Existing home sales in the US rose to a 10-year high in March
Existing home sales in the US rose more than expected last month to a 10-year high.
According to a report released on Friday by the National Association of Realtors (NAR), home resales increased by 4.4% in March at a seasonally adjusted rate of 5.71 million units, up from 5.47 million units in February.
The rate of sales was much higher than what analysts had forecast, of a smaller 2.5% increase, according to Thomson Reuters consensus estimates.
“The early returns so far this spring buying season look very promising as a rising number of households dipped their toes into the market and were successfully able to close on a home last month,” NAR chief economist Lawrence Yun said.
“Although finding available properties to buy continues to be a strenuous task for many buyers, there was enough of a monthly increase in listings in March for sales to muster a strong gain,” Yun added.

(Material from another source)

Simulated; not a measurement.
{"material": "amorphous SiO₂/largely crystalline HfO₂ with an oxide layer of 50% La and 50% Sc", "family": "dipole layers between amorphous silica and largely crystalline hafnia", "design": {"dopant": "La", "codopant": "Sc", "share": 50}, "added_cations_1e14_per_cm2": {"La": 3.63, "Sc": 3.63}, "method": "Learned potentials made this structure. NEP89 quenched the two films, and PET-MAD relaxed them, and then, with every mass set to 25 u, melted the middle of the stack at 5000 K, held it at 3200 K for 4.5 ps, cooled it to 1400 K in 9 ps and then to 100 K, and relaxed it. r²SCAN at 500 eV (PAW, Γ point, dipole correction) then relaxed it for up to 12 steps, towards 0.12 eV/Å. Atoms tagged 0 stayed where the potentials put them, and those tagged 2 moved as one body. The undoped stacks' and crystalline oxides' values were calculated beforehand in the DFT code, with the same PAW files. A threshold shift is the vacuum step of a blank, which is the same stack with a layer of HfO₂, less this stack's.", "check_against_measurements": "This method missed its check: for six elements, differences between mean shifts were 0.32 V off, where 0.25 was allowed and predicting no change gives 0.44. That supports a large change's direction, and not its size. The other quantities are unchecked. Measured with Sc alone, in other stacks: −0.05 V for a whole film of its oxide, with fixed charge taken out (Adachi et al., ECS Transactions 11(4), 157, 2007).", "limits": "There is no silicon channel, gate metal or fixed charge, and the layer was put at the interface by hand. The potentials have no explicit long-range electrostatics. PET-MAD's energies favour large dipoles more than r²SCAN's do, so it probably exaggerates differences between layers. The slab's free faces can set its gap. The melt's height is fixed by an assumed volume for each oxide, which the added thickness mostly repeats.", "note": "This is one small glass. Its step scatters from glass to glass by 0.6 to 1.2 V, depending on the layer, so only the mean of many is a prediction. A state's shares are as the DFT code divides it among the atoms, and another division would give other shares.", "zero_of_the_shifts": "The blank only adds HfO₂ to HfO₂, which should shift nothing, yet its vacuum step lies 0.26 ± 0.05 V from that of the stack with no layer, for an unknown cause. So the zero of these shifts is unsure by about that much, and those from the blank were mostly more negative than the measured ones.", "threshold_shift_of_all_cells_V": {"mean": -0.437, "standard_error": 0.065, "cells": 128, "mean_from_the_stack_with_no_layer": -0.172}, "r2SCAN": {"vacuum_step_hafnia_less_silica_eV": -1.233, "slab_gap_eV": 4.265, "highest_filled_state_shares": {"Si": 0.01, "O": 0.94, "Hf": 0.01, "Sc": 0.02, "La": 0.01}, "lowest_empty_state_shares": {"Si": 0.02, "O": 0.34, "Hf": 0.24, "Sc": 0.31, "La": 0.1}, "threshold_shift_V": -0.849, "largest_force_left_eV_per_angstrom": 0.054, "dopants": {"La": {"effective_coordination_number": 5.74, "oxygen_bond_angstrom": 2.44, "share_of_its_oxygens_on_Si": 0.58, "share_of_its_oxygens_on_Hf": 0.5}, "Sc": {"effective_coordination_number": 4.9, "oxygen_bond_angstrom": 2.078, "share_of_its_oxygens_on_Si": 0.39, "share_of_its_oxygens_on_Hf": 0.67}}, "Si_O_Si_bridges": 40, "oxygens_on_one_Si": 16, "O_O_bonds": 0}, "structure_from_the_learned_potentials": {"cell_angstrom": [10.5, 10.5, 29.0], "elements": "Si Si Si O O Si O Si O O O O O Si O Si O Si O O O Si O O Si O O O O O Si Si Si O Si Si O Si O O O O Si O Si O O O O O Si Si O O O Si Si O O O Si O O Si O O O O O O O O Hf O O O Hf O O O O O O O O O O O Hf Hf O O O O Hf O Hf Hf Hf Hf Hf O O O O Hf O Hf O Hf Hf O O O O Hf O O Hf O Hf Hf Hf O O Hf Hf O Hf Hf O O O O Hf O O O O O O O O O Sc O O La O O O Sc O O La La Sc La O O Sc O O O", "tags": "10000010011110101010001000001111110011000001101000111111111011110110100012221221221222211111122111212121121212221121112221122111221221211122122111111111111111111111", "positions_angstrom": [[3.991, 4.476, 14.048], [4.351, 6.326, 8.851], [2.448, 8.462, 8.002], [2.838, 4.144, 6.162], [7.627, 9.33, 5.304], [5.653, 1.527, 7.751], [5.109, 0.796, 9.065], [7.677, 0.293, 5.998], [6.146, 0.677, 6.432], [0.008, 5.032, 12.983], [8.669, 8.494, 14.754], [4.105, 6.433, 10.444], [3.631, 4.933, 12.54], [7.079, 5.138, 6.104], [9.612, 9.043, 9.478], [1.261, 4.443, 6.412], [1.92, 5.257, 10.434], [0.442, 7.311, 6.352], [4.943, 9.382, 10.79], [1.574, 8.473, 6.618], [0.241, 3.421, 5.61], [9.214, 2.897, 5.927], [8.429, 4.804, 11.501], [8.537, 1.519, 5.268], [8.112, 7.9, 5.934], [5.745, 7.101, 8.692], [7.882, 7.853, 7.555], [10.353, 6.924, 7.803], [10.442, 3.666, 10.479], [9.86, 10.18, 11.921], [10.496, 7.716, 9.265], [9.02, 10.139, 10.512], [8.706, 6.357, 11.22], [10.177, 6.804, 10.622], [7.291, 6.694, 8.544], [4.309, 4.074, 6.84], [7.534, 9.621, 10.848], [7.552, 7.814, 13.825], [3.362, 9.729, 8.35], [4.557, 2.524, 7.153], [8.149, 4.062, 5.543], [8.451, 0.153, 7.416], [8.473, 1.536, 8.285], [7.836, 10.303, 17.82], [4.075, 10.262, 9.722], [7.405, 5.312, 7.696], [1.511, 8.244, 9.321], [3.285, 7.091, 7.916], [7.002, 2.208, 8.354], [9.685, 7.836, 5.5], [6.217, 9.722, 11.774], [9.79, 3.997, 11.918], [7.75, 6.786, 10.046], [3.99, 2.309, 11.826], [9.44, 2.746, 12.908], [2.672, 1.873, 11.078], [1.288, 6.205, 16.656], [9.01, 1.085, 9.758], [2.224, 2.741, 9.769], [4.376, 4.826, 8.275], [2.949, 5.963, 11.483], [8.518, 7.179, 12.611], [6.162, 0.56, 12.609], [1.272, 4.036, 9.606], [0.984, 4.418, 8.031], [2.827, 0.35, 10.542], [4.082, 5.791, 14.993], [9.368, 2.627, 7.525], [6.316, 8.526, 12.959], [7.318, 6.586, 5.37], [1.026, 5.926, 5.774], [5.529, 4.662, 5.915], [1.255, 9.811, 19.541], [3.816, 6.417, 21.91], [6.303, 1.171, 23.669], [3.816, 9.917, 21.912], [6.559, 2.924, 19.573], [6.345, 6.418, 21.712], [1.098, 6.413, 21.733], [5.186, 4.639, 20.125], [6.302, 4.669, 23.666], [3.503, 1.163, 23.73], [5.173, 1.31, 19.917], [8.742, 8.165, 23.732], [1.057, 4.664, 23.689], [6.303, 8.174, 23.662], [9.072, 2.91, 21.918], [7.717, 4.681, 19.778], [6.604, 9.966, 19.536], [4.013, 8.197, 18.3], [5.23, 8.134, 20.044], [10.392, 4.648, 19.94], [2.533, 6.182, 17.746], [6.344, 9.924, 21.708], [2.354, 6.414, 23.313], [0.267, 2.144, 15.086], [1.206, 6.437, 19.667], [9.095, 4.604, 18.22], [10.19, 1.162, 22.212], [9.163, 1.191, 18.482], [7.595, 9.915, 23.297], [3.001, 1.079, 16.159], [1.099, 9.915, 21.732], [0.917, 9.983, 14.317], [5.139, 9.899, 18.152], [2.354, 2.913, 23.312], [7.823, 6.173, 17.797], [10.187, 4.662, 22.215], [2.601, 9.726, 17.928], [7.595, 6.415, 23.299], [2.354, 9.914, 23.313], [9.072, 9.913, 21.916], [0.004, 8.111, 20.048], [2.434, 4.695, 19.923], [6.347, 2.913, 21.71], [1.349, 2.885, 19.627], [2.389, 1.107, 19.676], [7.736, 1.189, 19.939], [7.595, 2.912, 23.299], [3.502, 8.164, 23.729], [4.934, 4.667, 22.193], [3.946, 4.708, 18.569], [6.662, 6.489, 19.566], [1.1, 2.909, 21.73], [3.818, 2.916, 21.914], [0.122, 1.004, 13.283], [1.85, 2.715, 16.183], [8.732, 4.513, 16.005], [4.933, 8.168, 22.191], [4.935, 1.167, 22.192], [3.698, 9.523, 14.164], [1.058, 8.166, 23.69], [8.741, 4.662, 23.73], [0.164, 2.794, 17.925], [10.188, 8.165, 22.215], [0.064, 6.285, 17.815], [10.431, 1.209, 20.092], [3.973, 8.184, 16.282], [1.059, 1.166, 23.69], [8.745, 1.161, 23.731], [8.031, 2.867, 18.038], [9.072, 6.414, 21.92], [3.501, 4.666, 23.728], [7.685, 8.22, 19.423], [4.583, 7.74, 14.481], [1.519, 1.762, 12.243], [2.917, 3.369, 14.627], [6.411, 4.905, 16.045], [2.333, 7.159, 12.37], [2.499, 8.005, 19.696], [5.378, 3.404, 17.883], [2.476, 9.574, 15.741], [1.183, 7.52, 15.726], [5.401, 3.672, 14.283], [0.446, 7.879, 13.352], [4.453, 1.357, 13.779], [10.012, 3.999, 14.671], [8.951, 8.348, 17.322], [1.079, 4.77, 15.922], [6.583, 6.885, 14.733], [3.815, 0.99, 18.282], [5.156, 6.345, 18.108], [2.78, 3.065, 17.991], [10.453, 10.094, 18.016]]}, "structure_after_r2SCAN": {"cell_angstrom": [10.5, 10.5, 29.0], "elements": "Si Si Si O O Si O Si O O O O O Si O Si O Si O O O Si O O Si O O O O O Si Si Si O Si Si O Si O O O O Si O Si O O O O O Si Si O O O Si Si O O O Si O O Si O O O O O O O O Hf O O O Hf O O O O O O O O O O O Hf Hf O O O O Hf O Hf Hf Hf Hf Hf O O O O Hf O Hf O Hf Hf O O O O Hf O O Hf O Hf Hf Hf O O Hf Hf O Hf Hf O O O O Hf O O O O O O O O O Sc O O La O O O Sc O O La La Sc La O O Sc O O O", "tags": "10000010011110101010001000001111110011000001101000111111111011110110100012221221221222211111122111212121121212221121112221122111221221211122122111111111111111111111", "positions_angstrom": [[3.996, 4.315, 13.776], [4.351, 6.326, 8.851], [2.448, 8.462, 8.002], [2.838, 4.144, 6.162], [7.627, 9.33, 5.304], [5.653, 1.527, 7.751], [5.077, 0.838, 9.069], [7.677, 0.293, 5.998], [6.146, 0.677, 6.432], [-0.066, 4.933, 12.739], [8.596, 8.565, 14.496], [4.108, 6.423, 10.438], [3.516, 4.676, 12.278], [7.079, 5.138, 6.104], [9.63, 9.055, 9.337], [1.261, 4.443, 6.412], [1.808, 5.4, 10.376], [0.442, 7.311, 6.352], [4.842, 9.444, 10.774], [1.574, 8.473, 6.618], [0.241, 3.421, 5.61], [9.214, 2.897, 5.927], [8.398, 4.698, 11.214], [8.537, 1.519, 5.268], [8.112, 7.9, 5.934], [5.745, 7.101, 8.692], [7.882, 7.853, 7.555], [10.353, 6.924, 7.803], [10.474, 3.558, 10.32], [9.75, 10.043, 11.802], [10.502, 7.721, 9.238], [8.961, 10.091, 10.372], [8.693, 6.269, 11.154], [10.151, 6.854, 10.621], [7.291, 6.694, 8.544], [4.309, 4.074, 6.84], [7.443, 9.594, 10.544], [7.471, 7.802, 13.652], [3.362, 9.729, 8.35], [4.557, 2.524, 7.153], [8.149, 4.062, 5.543], [8.451, 0.153, 7.416], [8.473, 1.536, 8.285], [7.71, 10.254, 17.416], [4.009, 10.328, 9.702], [7.405, 5.312, 7.696], [1.522, 8.23, 9.33], [3.285, 7.091, 7.916], [7.002, 2.208, 8.354], [9.685, 7.836, 5.5], [6.227, 9.694, 11.604], [9.721, 3.876, 11.698], [7.75, 6.838, 10.035], [4.012, 2.062, 11.903], [9.314, 2.648, 12.686], [2.676, 1.88, 11.088], [1.194, 6.098, 16.291], [9.026, 1.091, 9.744], [2.422, 2.914, 9.842], [4.376, 4.826, 8.275], [2.938, 5.922, 11.432], [8.454, 6.954, 12.6], [6.386, 0.458, 12.538], [1.325, 4.068, 9.584], [0.984, 4.418, 8.031], [2.695, 0.405, 10.416], [4.082, 5.656, 14.672], [9.368, 2.627, 7.525], [6.302, 8.402, 12.654], [7.318, 6.586, 5.37], [1.026, 5.926, 5.774], [5.529, 4.662, 5.915], [1.125, 9.731, 19.148], [3.676, 6.349, 21.499], [6.163, 1.103, 23.258], [3.676, 9.849, 21.501], [6.448, 2.865, 19.165], [6.205, 6.35, 21.301], [0.958, 6.345, 21.322], [5.058, 4.562, 19.722], [6.162, 4.601, 23.255], [3.364, 1.096, 23.319], [5.054, 1.235, 19.507], [8.603, 8.097, 23.321], [0.918, 4.596, 23.278], [6.163, 8.106, 23.251], [8.932, 2.842, 21.507], [7.589, 4.609, 19.408], [6.473, 9.915, 19.117], [3.883, 8.1, 17.894], [5.103, 8.064, 19.635], [10.276, 4.574, 19.573], [2.444, 6.119, 17.365], [6.205, 9.856, 21.297], [2.215, 6.346, 22.902], [0.172, 2.034, 14.846], [1.11, 6.362, 19.277], [8.995, 4.545, 17.881], [10.05, 1.094, 21.802], [9.042, 1.135, 18.076], [7.456, 9.848, 22.886], [2.971, 0.987, 15.874], [0.959, 9.848, 21.321], [0.899, 9.91, 14.027], [5.019, 9.806, 17.713], [2.214, 2.845, 22.901], [7.753, 6.145, 17.48], [10.047, 4.594, 21.804], [2.475, 9.626, 17.564], [7.456, 6.347, 22.888], [2.214, 9.847, 22.902], [8.932, 9.845, 21.505], [-0.127, 8.036, 19.612], [2.323, 4.632, 19.529], [6.207, 2.846, 21.299], [1.239, 2.813, 19.249], [2.253, 1.012, 19.316], [7.613, 1.13, 19.535], [7.455, 2.844, 22.888], [3.363, 8.097, 23.318], [4.794, 4.599, 21.782], [3.843, 4.636, 18.174], [6.547, 6.446, 19.184], [0.96, 2.841, 21.319], [3.678, 2.848, 21.503], [0.036, 0.942, 13.075], [1.79, 2.611, 15.881], [8.676, 4.525, 15.695], [4.793, 8.1, 21.78], [4.795, 1.099, 21.782], [3.752, 9.539, 13.896], [0.919, 8.098, 23.279], [8.602, 4.594, 23.319], [0.076, 2.749, 17.548], [10.048, 8.097, 21.804], [-0.021, 6.16, 17.44], [10.292, 1.149, 19.69], [3.764, 8.033, 15.885], [0.919, 1.098, 23.279], [8.605, 1.093, 23.32], [7.927, 2.818, 17.642], [8.933, 6.346, 21.509], [3.362, 4.598, 23.317], [7.559, 8.189, 19.06], [4.396, 7.642, 14.054], [1.398, 1.829, 12.102], [2.981, 3.213, 14.428], [6.342, 4.922, 15.74], [2.543, 7.09, 12.486], [2.389, 7.92, 19.322], [5.287, 3.362, 17.467], [2.43, 9.535, 15.406], [1.007, 7.403, 15.37], [5.461, 3.619, 13.969], [0.375, 7.858, 13.088], [4.723, 1.238, 13.821], [9.935, 3.907, 14.416], [8.873, 8.282, 16.995], [1.058, 4.652, 15.568], [6.462, 6.994, 14.613], [3.687, 0.888, 17.936], [5.068, 6.269, 17.712], [2.707, 2.948, 17.674], [10.353, 10.058, 17.61]]}, "run_times": ["melt and quench of 2 cells with the learned potential PET-MAD, 64 runs (164 atoms): 2,180 to 5,998 s each on 4 vCPUs (AMD EPYC, Intel Xeon).", "r²SCAN relaxation, 128 runs (164 atoms): 141 to 934 s each on 16 vCPUs (AMD EPYC, Intel Xeon).", "HSE06 single point, 4 runs (164 atoms): 595 to 769 s each on 16 vCPUs (AMD EPYC, Intel Xeon)."]}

Existing home sales rose by 10.1% in the Northeast, 9.2% in the Midwest, 3.4% in the South, but dropped by 1.6% in the West.
The median existing-home price last month was $236,400, a 6.8% increase compared to March 2016 ($221,400), while inventory of available properties dropped 6.6% from March 2016 to 1.83 million – the 22nd consecutive year-over-year decline.
There were 1.83 million homes for sale on the last day of March.
“A growing pool of all types of buyers is competing for the lackluster amount of existing homes on the market,” Yun said. “Until we see significant and sustained multi-month increases in housing starts, prices will continue to far outpace incomes and put pressure on those trying to buy.”